Wednesday, April 14, 2010

Travels by David Thompson

A quick jump into the world of non-fiction for me (well, not really quick, the book took me over two weeks to read). This fall, the Champlain Society released a new edition of David Thompson’s Travels. This is intended to be the first in a three volume set of David Thompson’s writings. Travels was originally written in the late 1840s and into the 1850s (there are a few versions; this one replicates the 1850 version). It was never published while Thompson was alive. Later Joseph Burr Tyrell (another famous explorer and discoverer of dinosaurs) edited Thompson’s work and published it through the Champlain Society in 1916. This new edition is edited by William Moreau and contains an excellent introduction (and very useful explanatory notes throughout the text).

For those not familiar with David Thompson, he was a cartographer and explorer in early Canada. Although born in London (1770), he left at the age of 14 to come to North America and never looked back. Thompson worked first with the Hudson’s Bay Company and later with the North West Company. He learned surveying only after an accident left him bed ridden. And survey he did- Thompson traveled vast amounts of land, becoming one of the earliest explorers to cross to the far side of the Rockies. Thompson was a contemporary of Samuel Hearne and Alexander Mackenzie, the former famously quipped that Thompson had surveyed in a short time what would have taken anyone else a lifetime to do.

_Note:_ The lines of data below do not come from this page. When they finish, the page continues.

{"compound": "orthorhombic CsCd2Cl5", "space_group": "Cmcm, #63", "method": "r²SCAN+rVV10 shifted to the HSE06 gap", "refractive index at long wavelengths": 1.80, "electronic permittivity": 3.25, "refractive index at 589 nm": 1.84, "birefringence at long wavelengths": 0.030, "birefringence at 589 nm": 0.033, "Abbe number": 35}
{"compound": "Mn3PtS8", "space_group": "R-3m", "method": "r²SCAN+rVV10 shifted to the HSE06 gap", "refractive index at long wavelengths": 3.66, "electronic permittivity": 13.4, "refractive index at 589 nm": 3.74, "birefringence at long wavelengths": 0.853, "birefringence at 589 nm": 1.021, "onset of direct absorption at 1 per μm [eV]": 1.37}
{"compound": "cubic MnNbF6", "space_group": "Fm-3m, #225", "method": "r²SCAN+U", "net moment [μB/atom]": 0.00}
{"compound": "trigonal BaCaCu2As2", "space_group": "P-3m1, #164", "method": "DFT-r2SCAN", "mean Bader charge (Ba) [e]": 1.29, "mean Bader charge (Ca) [e]": 1.44, "mean Bader charge (Cu) [e]": -0.10, "mean Bader charge (As) [e]": -1.26}
{"compound": "monoclinic Cs4MnCl6", "space_group": "Cc, #9", "method": "r²SCAN+U+rVV10", "energy of formation [eV/atom]": -2.08}
{"compound": "Rb4BiPa3O12", "space_group": "Im-3m", "method": "DFT-r2SCAN", "energy of formation [eV/atom]": -2.84}
{"compound": "orthorhombic La4GaBiO", "space_group": "Cmcm, #63", "method": "r²SCAN+rVV10", "volume [Å³/atom]": 28.8}
{"compound": "triclinic Ge13Si16P3", "space_group": "P1, #1", "method": "DFT-r2SCAN", "electrons per atom (filled shells, P 3p)": 3.5, "band centre from the Fermi level (filled shells, P 3p) [eV]": -5.68}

Although, Thompson is known as the first European to travel the length of the Columbia River; his true legacy is in his maps. Thompson’s maps were used (largely unaccredited) into the twentieth century. His most impressive work, known as the Great Map (1814), spent many years hanging in the headquarters of the North West Company at Fort William. Having seen the Great Map in person (many times) it is impressive even today. First of all, it is massive (probably 12-15 feet long and 5 feet high) and secondly it is incredibly detailed and accurate- even 200 years on. I think Thompson is one of the most underrated ‘great men’ of Canadian history, so if you don’t know who he is head to Wikipedia ASAP.

Enough about Thompson, onto his book: Travels is definitely worth the read, particularly if you are interested in exploration or early Canadian history. It is a slow read and the writing can get a bit dense (he was a surveyor, not a writer after all). He devotes an enormous amount of detail to wildlife, geography, surveying, etc, but also provides many anecdotes about traveling in the New World and some acute observations on Native Canadian life and mythology. Thompson married Charlotte Small, a British-Cree woman, and always had an enormous respect for the people he encountered (note: his travels were in the late 18th and early 19th century, so obviously his bias was towards the ‘British way of life,’ but he remained much more respectful towards the land he was tromping through and the people he encountered than other explorers and fur traders).

If your interest in early Canadian history is fleeting, this might not be the best book for you. It takes some dedication to get through, especially if you have spent the last six months reading nothing but fiction, but the picture that Thompson paints of Canada is unbeatable.

Right now I am reading Don Gilmor’s novel Kanata, which has Thompson as a fictional character, so look forward to some compare and contrast.